** EXERCISE **
Using the passage on the Senate Republicans' letter to the Iranian leadership, answer these questions.
(a) How many Republican colleagues joined Tom Cotton in writing the letter?
(b) In which two countries did Tom Cotton serve tours as a member of the Army?
(c) Which hashtag was trending on Twitter on Tuesday?

** SELECTED PASSAGE **
______________________________

Freshman Senator Tom Cotton (R-Ark) and forty-six of his Republican colleagues wrote a letter to the Iranian leadership warning that any deal implemented by executive order can be revoked by executive order. That is, whoever is elected in 2016, or even President Obama if he saw fit, can undo the deal at any time. The goal is to prevent Iran from gaming ongoing negotiations with the P5+1, but the letter indirectly strengthens President Obama’s hand. It is a basic good cop/bad cop, with the Republicans playing bad cop so President Obama can play good cop and try to salvage a viable deal.

The accusation that signing this letter is traitorous is bizarre. As a purely legal matter, treason accusations are meritless. Conceptually they fair no better. Not only are the Senators trying to prevent the United States’ most vicious global antagonist from gaining nuclear weapons, they are indirectly helping a president who is doing everything he can to undercut their constitutional powers. Oh, and Tom Cotton is an Army veteran who served tours in Iraq and Afghanistan; hardly an obvious target for treason accusations. Yet the #47traitors hashtag was trending on twitter on Tuesday and a petition calling for the letter’s signatories to be indicted has nearly reached its goal (this brings to mind French Revolution tactics of slaughtering competitors whenever possible, no matter how slim the pretense).

______________________________

** EXTRACTED RECORDS **
Simulation summary

formula, space group, case, method, result
Li3Cr3V2S8, P-3m1, transition: Curie, "r2SCAN+rVV10 fit to orders, mean field", mean-field Curie temperature by the fit to orders 761 K
FeMnLaSrO6, R3, transition: Curie, r2SCAN+U fit to orders, mean-field Curie temperature by the fit to orders 314 K; Curie-Weiss temperature by the fit to orders 246 K; magnon bandwidth by the fit to orders 115 meV
Cr2SrBa2O8, P1, -, "r2SCAN+U fit to orders, mean field", mean-field Curie temperature by the fit to orders 27 K
double perovskite lanthanum cobalt manganite, P2_1/c, -, "r2SCAN+U fit to orders, mean field", mean-field Curie temperature by the fit to orders 358 K
chromium(III) oxychloride, Pmmn, transition: Curie, "r2SCAN+U fit to orders, mean field", mean-field Curie temperature by the fit to orders 131 K
MoCrO4, Cmmm, transition: Curie, "PBE+U fit to orders, mean field", mean-field Curie temperature by the fit to orders 304 K
Cr4InAgSe8, F-43m, -, "r2SCAN fit to orders, mean field", mean-field Curie temperature by the fit to orders 356 K
KNiCrF6, F-43m, transition: Curie, r2SCAN+U fit to orders, mean-field Curie temperature by the fit to orders 141 K; Curie-Weiss temperature by the fit to orders 130 K; magnon bandwidth by the fit to orders 62 meV; spin-wave stiffness by the fit to orders 68 meV Å²
Cr2AgSe3Br, Ima2, -, "r2SCAN fit to orders, mean field", mean-field Curie temperature by the fit to orders 409 K
γ-manganese dioxide, C2/m, transition: Curie, "r2SCAN+U fit to orders, mean field", mean-field Curie temperature by the fit to orders 144 K
NbTiCr2O8, Imm2, transition: Curie, "PBE+U fit to orders, mean field", mean-field Curie temperature by the fit to orders 416 K
VCrF6, R-3, transition: Curie, "r2SCAN+rVV10 fit to orders, mean field", mean-field Curie temperature by the fit to orders 62 K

______________________________

** SOLUTION TO THE PROBLEM **
(a) Forty-six.
(b) Iraq and Afghanistan.
(c) #47traitors.